Assigned task =>
Using the text about touring the Faribault textile mill, decide whether each statement below agrees with it. Answer yes or no for each and quote the deciding words exactly.
1. The writer took fiber art courses in college.
2. The mill lies more than an hour outside of Minneapolis.
3. The wool is dyed before it is spun into roving.

Text for analysis =>
···

Touring the Faribault Textile Mill

Army Green Spools of Wool A couple weeks ago, I was invited to Minneapolis (more on that trip here) to tour the Faribault textile mill. I have to say, this was such an inspirational place and if you followed along on Snapchat (@sar.gibs) you probably laughed at me totally nerding out. I’ve always been incredibly interested in textiles, taking weaving, dying, and fiber art courses in college- this trip perfectly translated and affirmed my love for the trade. Here’s an insiders peek into the factory that has been cranking out beautifully made textiles since the 1800s. It’s nothing short of amazing! I definitely came home with a carry-on stuffed full of wool products. If you’re looking for classic accessories and interior textile inspiration, this is it. 

Faribault Mill Who knew less than an hour outside of Minneapolis this gem exists? The historic industrial building was fascinating enough, but once I stepped inside and laid hands on throws, blankets, and scarfs, it was game over. I really tried to capture the texture and convey the touch and feel throughout this post. Most of the textiles coming out of Faribault are super luxe. I hope that translates throughout the imagery!

Patterned Woven Throw I adore the gorgeous, quality products this facility produces. However, what I love even more than the designer blankets and throws are the values of this company. Everything is sourced and made right here in America. That’s pretty rare these days- especially in the textile industry. Based on my knowledge (which is actually quite a bit given my weaving background), the process at Faribault isn’t dissimilar to the traditional handmade way.

All About Sheep Book

Raw Wool Without completing boring you… here’s a quick synopsis: wool is sheared from sheep, cleaned and hand carded, placed into large vats and dyed, then it’s spun into roving, the roving is twisted in yarn and wound around spools, it’s then warped on a loom and is woven into beautiful fabrics. From there it is washed, napped, and fringed. The end result is a gorgeous, high-end, hand made piece of art that pretty much lasts forever.

···

Material supplied =>
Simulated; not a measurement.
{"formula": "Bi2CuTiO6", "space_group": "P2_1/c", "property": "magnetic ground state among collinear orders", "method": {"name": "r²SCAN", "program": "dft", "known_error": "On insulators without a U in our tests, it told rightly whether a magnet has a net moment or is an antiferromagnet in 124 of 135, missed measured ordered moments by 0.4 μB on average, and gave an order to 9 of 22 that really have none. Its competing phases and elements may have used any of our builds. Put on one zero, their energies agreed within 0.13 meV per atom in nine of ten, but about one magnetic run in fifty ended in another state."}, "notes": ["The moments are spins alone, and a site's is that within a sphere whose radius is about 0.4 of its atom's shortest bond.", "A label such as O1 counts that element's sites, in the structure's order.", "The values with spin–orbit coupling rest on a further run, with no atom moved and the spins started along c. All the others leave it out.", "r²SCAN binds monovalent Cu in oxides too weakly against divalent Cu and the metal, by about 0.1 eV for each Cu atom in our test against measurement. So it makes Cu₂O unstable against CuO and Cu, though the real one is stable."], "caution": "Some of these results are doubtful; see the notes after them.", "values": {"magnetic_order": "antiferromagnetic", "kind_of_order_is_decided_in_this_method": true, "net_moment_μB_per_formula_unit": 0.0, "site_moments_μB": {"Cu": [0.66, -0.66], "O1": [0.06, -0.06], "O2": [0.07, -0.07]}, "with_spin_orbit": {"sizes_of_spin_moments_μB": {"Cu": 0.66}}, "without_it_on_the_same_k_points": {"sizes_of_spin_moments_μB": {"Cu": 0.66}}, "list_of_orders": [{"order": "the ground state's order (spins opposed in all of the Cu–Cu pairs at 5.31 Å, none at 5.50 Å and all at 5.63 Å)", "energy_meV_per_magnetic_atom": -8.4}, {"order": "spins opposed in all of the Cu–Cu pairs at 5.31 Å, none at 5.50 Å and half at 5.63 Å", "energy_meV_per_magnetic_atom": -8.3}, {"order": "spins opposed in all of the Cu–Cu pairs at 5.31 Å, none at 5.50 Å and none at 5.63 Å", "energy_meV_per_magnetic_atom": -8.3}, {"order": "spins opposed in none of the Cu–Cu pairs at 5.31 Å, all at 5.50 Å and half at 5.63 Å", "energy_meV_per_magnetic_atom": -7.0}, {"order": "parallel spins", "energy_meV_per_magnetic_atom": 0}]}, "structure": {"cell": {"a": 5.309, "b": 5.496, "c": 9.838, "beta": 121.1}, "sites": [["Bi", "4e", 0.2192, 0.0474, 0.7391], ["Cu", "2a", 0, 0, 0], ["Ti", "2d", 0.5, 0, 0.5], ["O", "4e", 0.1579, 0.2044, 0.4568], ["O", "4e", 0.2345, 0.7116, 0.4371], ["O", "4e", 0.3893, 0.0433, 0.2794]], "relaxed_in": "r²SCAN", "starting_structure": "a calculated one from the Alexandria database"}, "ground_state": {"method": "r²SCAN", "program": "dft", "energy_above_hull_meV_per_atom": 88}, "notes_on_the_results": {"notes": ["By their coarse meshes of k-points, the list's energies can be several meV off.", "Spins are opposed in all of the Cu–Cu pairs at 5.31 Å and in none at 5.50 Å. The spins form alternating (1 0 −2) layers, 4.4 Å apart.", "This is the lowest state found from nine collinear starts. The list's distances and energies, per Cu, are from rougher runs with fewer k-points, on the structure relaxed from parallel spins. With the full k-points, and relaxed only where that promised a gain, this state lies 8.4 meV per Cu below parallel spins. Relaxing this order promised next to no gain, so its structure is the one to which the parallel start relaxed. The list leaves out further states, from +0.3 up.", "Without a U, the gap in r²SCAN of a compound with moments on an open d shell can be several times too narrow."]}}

···

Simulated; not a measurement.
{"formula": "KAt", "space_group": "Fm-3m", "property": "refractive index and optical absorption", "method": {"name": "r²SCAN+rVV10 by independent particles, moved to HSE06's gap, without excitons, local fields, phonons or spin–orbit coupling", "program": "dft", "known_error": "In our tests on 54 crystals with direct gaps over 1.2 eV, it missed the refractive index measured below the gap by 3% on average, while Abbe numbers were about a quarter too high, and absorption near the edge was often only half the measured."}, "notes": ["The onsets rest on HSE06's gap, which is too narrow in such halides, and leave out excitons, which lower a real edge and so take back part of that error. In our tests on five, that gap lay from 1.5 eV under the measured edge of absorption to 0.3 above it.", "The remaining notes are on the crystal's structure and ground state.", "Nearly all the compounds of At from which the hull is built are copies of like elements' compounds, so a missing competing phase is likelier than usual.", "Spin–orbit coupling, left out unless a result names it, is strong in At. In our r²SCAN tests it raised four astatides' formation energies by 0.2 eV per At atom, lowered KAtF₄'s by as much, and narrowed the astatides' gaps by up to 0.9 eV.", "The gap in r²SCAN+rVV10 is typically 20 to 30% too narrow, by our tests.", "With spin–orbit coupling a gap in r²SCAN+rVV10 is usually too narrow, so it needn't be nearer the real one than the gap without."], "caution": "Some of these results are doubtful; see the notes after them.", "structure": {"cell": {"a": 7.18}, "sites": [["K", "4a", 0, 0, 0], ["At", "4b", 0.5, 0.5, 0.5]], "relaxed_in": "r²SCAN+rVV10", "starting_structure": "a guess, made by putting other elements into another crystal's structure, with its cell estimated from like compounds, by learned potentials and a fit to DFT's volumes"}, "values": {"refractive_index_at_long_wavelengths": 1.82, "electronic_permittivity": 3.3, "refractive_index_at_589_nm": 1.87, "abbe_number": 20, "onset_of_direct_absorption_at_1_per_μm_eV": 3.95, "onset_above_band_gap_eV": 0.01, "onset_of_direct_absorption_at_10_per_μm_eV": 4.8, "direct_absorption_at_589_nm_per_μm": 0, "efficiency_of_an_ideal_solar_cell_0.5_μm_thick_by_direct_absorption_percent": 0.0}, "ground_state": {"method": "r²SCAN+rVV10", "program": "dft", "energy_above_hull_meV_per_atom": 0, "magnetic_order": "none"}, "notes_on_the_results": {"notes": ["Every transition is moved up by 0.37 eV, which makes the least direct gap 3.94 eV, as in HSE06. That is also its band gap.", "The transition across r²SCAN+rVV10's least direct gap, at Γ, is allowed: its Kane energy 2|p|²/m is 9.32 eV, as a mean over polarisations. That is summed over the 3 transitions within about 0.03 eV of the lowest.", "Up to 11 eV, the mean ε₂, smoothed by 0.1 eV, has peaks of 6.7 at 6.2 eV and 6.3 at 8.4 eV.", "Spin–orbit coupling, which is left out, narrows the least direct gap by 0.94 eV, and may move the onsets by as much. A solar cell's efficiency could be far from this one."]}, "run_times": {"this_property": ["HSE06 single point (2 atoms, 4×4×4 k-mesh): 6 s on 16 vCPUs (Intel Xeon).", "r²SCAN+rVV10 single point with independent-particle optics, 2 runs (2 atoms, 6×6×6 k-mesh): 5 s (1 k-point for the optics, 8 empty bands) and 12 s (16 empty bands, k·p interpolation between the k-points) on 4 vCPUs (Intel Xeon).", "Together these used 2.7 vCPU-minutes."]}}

···

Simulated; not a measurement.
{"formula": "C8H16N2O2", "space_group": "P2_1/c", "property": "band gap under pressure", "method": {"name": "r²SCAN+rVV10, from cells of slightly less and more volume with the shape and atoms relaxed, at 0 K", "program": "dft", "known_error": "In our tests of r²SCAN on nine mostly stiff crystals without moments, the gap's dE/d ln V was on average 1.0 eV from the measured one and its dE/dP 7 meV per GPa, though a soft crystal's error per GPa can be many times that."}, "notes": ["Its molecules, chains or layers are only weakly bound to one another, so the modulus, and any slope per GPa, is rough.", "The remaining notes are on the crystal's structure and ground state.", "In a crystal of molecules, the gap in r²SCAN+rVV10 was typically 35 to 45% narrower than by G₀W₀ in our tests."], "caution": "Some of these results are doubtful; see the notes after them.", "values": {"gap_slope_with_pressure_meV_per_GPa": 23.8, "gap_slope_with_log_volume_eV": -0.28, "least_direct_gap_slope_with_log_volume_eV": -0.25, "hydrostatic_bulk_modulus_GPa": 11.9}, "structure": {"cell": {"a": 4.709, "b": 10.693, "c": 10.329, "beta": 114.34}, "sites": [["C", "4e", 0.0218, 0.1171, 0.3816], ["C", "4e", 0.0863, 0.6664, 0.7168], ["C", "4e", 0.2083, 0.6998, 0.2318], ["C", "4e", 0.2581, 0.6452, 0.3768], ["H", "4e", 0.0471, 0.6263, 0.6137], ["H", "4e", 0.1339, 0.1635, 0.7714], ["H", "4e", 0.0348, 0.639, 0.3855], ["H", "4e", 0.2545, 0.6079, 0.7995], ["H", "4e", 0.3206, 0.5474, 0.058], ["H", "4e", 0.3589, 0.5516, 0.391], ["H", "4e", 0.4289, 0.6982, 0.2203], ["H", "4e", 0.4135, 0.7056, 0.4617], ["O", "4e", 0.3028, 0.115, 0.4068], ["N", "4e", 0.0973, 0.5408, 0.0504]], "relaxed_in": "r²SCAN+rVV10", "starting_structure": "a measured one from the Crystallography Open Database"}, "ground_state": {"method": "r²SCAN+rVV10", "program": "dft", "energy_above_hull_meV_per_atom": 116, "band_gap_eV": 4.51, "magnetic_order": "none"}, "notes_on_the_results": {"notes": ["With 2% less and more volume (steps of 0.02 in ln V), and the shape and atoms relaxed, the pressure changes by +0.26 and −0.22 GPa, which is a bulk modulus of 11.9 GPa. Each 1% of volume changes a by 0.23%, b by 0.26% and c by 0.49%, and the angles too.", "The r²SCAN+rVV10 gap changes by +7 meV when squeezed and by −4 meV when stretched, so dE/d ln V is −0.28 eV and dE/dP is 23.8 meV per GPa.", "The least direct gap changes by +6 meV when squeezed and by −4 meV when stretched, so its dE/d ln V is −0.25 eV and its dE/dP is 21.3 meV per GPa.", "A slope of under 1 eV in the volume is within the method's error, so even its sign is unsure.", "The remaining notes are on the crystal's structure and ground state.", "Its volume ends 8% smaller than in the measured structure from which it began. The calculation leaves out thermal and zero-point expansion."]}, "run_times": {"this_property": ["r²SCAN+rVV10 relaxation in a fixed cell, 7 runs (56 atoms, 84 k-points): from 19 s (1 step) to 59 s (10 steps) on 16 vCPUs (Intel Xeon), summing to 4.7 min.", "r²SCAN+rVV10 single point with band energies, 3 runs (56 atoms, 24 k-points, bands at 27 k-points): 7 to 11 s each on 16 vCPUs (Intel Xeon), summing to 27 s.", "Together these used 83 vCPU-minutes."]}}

···

Response for this exercise =>
1. Yes: "taking weaving, dying, and fiber art courses in college"
2. No: "less than an hour outside of Minneapolis"
3. Yes: "placed into large vats and dyed, then it’s spun into roving"